Aim of the task — Everything from the line containing "Pt4MoTaSi6 (#6), neutral" through the last line of the material must be restated word for word, and only that.

Data to use —

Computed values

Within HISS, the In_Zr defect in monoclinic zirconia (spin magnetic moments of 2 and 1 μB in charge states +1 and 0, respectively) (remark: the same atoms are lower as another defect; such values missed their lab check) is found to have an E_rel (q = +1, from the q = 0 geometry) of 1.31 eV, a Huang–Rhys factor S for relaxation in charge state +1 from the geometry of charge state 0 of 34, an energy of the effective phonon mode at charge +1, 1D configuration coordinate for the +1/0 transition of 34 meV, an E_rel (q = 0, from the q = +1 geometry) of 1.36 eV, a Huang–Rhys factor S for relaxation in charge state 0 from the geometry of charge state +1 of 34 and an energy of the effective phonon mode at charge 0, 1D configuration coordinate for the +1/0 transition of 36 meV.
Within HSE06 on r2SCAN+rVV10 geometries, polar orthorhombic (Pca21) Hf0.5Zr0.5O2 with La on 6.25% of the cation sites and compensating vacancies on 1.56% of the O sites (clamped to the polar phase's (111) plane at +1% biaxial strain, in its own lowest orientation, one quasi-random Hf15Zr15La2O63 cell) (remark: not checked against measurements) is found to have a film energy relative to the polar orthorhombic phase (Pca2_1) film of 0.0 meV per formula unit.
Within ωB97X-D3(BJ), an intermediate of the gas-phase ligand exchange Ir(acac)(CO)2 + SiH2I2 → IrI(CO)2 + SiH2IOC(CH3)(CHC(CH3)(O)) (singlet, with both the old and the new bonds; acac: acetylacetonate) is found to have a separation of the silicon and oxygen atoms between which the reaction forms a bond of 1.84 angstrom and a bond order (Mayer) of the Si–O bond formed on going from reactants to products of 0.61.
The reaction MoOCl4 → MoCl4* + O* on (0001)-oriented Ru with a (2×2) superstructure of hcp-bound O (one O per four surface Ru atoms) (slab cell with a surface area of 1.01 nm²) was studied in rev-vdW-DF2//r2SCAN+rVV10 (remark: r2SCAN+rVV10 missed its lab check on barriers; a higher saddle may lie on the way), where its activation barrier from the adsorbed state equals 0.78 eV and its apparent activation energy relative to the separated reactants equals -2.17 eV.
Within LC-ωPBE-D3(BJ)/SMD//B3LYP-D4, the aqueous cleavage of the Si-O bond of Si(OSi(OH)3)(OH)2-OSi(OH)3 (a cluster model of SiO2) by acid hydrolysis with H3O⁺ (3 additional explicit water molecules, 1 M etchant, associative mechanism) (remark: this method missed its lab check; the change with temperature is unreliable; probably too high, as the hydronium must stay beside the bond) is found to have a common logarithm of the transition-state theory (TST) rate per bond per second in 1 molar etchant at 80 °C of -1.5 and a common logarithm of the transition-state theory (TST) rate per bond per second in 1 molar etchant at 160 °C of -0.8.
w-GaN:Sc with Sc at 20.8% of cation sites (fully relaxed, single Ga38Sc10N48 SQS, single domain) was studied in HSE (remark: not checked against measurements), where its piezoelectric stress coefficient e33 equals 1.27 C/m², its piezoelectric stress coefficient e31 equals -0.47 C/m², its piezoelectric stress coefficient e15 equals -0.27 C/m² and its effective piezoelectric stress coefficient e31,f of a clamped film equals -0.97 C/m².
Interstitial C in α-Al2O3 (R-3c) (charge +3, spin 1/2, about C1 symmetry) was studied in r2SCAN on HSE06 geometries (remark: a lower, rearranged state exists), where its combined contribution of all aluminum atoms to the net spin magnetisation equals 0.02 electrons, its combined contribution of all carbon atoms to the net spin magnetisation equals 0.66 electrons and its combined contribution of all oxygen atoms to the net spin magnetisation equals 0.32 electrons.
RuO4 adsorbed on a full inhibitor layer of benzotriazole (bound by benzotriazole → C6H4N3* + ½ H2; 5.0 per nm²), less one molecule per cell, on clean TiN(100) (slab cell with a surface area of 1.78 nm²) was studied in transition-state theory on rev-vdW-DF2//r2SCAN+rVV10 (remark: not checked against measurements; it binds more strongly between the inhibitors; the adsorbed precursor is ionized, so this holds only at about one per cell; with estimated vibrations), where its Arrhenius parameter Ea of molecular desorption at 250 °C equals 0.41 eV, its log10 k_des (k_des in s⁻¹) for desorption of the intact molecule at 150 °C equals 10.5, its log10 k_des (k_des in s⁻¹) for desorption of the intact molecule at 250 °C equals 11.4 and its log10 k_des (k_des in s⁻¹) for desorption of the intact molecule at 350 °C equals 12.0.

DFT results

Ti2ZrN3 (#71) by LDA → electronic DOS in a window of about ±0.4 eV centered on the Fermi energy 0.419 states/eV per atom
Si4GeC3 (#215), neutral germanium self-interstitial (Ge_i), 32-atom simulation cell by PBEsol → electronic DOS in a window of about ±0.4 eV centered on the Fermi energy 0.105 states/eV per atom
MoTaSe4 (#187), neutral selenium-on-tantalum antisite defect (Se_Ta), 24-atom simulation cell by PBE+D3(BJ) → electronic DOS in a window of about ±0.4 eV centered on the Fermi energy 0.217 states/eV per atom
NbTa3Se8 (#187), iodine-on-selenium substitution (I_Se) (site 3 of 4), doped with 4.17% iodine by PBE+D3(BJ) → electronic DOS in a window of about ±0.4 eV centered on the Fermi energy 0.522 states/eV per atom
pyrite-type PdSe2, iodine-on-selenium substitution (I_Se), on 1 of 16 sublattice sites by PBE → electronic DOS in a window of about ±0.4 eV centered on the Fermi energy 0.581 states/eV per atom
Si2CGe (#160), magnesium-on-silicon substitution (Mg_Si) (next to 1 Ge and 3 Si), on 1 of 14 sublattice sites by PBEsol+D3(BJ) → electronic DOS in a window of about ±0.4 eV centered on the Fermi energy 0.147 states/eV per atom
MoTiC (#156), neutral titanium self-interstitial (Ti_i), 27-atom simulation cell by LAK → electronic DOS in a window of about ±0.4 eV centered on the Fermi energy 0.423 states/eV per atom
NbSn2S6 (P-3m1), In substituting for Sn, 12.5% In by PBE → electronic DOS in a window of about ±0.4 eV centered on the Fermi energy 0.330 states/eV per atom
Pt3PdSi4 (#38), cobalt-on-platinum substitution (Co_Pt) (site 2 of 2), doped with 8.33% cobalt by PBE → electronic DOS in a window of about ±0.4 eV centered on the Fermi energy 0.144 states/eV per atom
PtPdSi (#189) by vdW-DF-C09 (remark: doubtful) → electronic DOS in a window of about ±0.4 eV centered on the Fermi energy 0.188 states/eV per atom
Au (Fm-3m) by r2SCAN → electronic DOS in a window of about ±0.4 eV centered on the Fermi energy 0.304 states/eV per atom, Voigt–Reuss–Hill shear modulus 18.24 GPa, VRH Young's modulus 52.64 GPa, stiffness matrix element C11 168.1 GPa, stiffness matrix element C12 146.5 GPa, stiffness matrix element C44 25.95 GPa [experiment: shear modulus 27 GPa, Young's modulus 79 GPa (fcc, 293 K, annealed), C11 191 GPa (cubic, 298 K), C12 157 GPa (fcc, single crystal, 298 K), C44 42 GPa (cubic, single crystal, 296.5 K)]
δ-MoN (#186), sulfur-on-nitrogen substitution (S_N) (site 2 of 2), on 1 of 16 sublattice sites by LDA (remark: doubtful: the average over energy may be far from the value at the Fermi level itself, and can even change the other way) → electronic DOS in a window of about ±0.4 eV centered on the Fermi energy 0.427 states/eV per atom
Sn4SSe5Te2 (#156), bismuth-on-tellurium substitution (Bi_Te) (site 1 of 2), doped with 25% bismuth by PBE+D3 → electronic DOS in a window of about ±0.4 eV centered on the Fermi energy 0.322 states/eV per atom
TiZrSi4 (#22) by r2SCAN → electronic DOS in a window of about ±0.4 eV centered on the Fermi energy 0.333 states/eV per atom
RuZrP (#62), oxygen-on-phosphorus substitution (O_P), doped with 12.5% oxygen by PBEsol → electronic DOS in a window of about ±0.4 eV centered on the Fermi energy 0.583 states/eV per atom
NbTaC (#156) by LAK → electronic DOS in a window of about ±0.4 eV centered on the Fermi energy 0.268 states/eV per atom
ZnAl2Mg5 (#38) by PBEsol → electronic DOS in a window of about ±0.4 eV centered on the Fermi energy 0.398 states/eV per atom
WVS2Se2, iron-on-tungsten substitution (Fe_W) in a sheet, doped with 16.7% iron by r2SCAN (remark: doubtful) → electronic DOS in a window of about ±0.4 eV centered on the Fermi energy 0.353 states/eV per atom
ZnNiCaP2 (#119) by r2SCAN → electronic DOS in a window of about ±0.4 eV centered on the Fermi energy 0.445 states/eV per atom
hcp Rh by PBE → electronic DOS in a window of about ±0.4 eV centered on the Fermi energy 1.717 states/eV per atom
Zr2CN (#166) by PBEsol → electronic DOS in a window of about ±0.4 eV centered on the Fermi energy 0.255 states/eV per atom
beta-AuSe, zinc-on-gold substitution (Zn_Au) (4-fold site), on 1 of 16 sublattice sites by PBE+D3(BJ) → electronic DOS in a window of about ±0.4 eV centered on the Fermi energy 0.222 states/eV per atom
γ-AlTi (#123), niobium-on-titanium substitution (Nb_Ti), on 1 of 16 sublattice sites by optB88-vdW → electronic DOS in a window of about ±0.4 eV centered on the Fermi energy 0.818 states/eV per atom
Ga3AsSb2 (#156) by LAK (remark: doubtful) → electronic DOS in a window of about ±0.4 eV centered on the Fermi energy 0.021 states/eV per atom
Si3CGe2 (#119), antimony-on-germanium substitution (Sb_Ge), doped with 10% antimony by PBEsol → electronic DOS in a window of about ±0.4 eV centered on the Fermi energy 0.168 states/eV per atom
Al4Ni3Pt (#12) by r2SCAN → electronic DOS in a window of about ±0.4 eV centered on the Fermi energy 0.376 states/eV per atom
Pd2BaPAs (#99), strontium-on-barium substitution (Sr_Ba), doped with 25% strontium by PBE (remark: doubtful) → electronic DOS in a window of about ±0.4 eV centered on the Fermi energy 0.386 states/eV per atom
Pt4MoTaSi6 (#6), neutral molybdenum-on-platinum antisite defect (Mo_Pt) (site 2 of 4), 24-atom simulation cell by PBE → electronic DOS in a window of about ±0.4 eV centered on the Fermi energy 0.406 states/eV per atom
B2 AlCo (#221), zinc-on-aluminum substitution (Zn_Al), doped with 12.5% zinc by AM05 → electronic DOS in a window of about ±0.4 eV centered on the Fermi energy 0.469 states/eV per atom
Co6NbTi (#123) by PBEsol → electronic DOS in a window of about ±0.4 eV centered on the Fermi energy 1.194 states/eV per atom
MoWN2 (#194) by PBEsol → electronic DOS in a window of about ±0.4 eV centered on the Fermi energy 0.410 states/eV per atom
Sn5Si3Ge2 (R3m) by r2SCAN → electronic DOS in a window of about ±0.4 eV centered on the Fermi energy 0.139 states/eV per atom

Problem solution —
Pt4MoTaSi6 (#6), neutral molybdenum-on-platinum antisite defect (Mo_Pt) (site 2 of 4), 24-atom simulation cell by PBE → electronic DOS in a window of about ±0.4 eV centered on the Fermi energy 0.406 states/eV per atom
B2 AlCo (#221), zinc-on-aluminum substitution (Zn_Al), doped with 12.5% zinc by AM05 → electronic DOS in a window of about ±0.4 eV centered on the Fermi energy 0.469 states/eV per atom
Co6NbTi (#123) by PBEsol → electronic DOS in a window of about ±0.4 eV centered on the Fermi energy 1.194 states/eV per atom
MoWN2 (#194) by PBEsol → electronic DOS in a window of about ±0.4 eV centered on the Fermi energy 0.410 states/eV per atom
Sn5Si3Ge2 (R3m) by r2SCAN → electronic DOS in a window of about ±0.4 eV centered on the Fermi energy 0.139 states/eV per atom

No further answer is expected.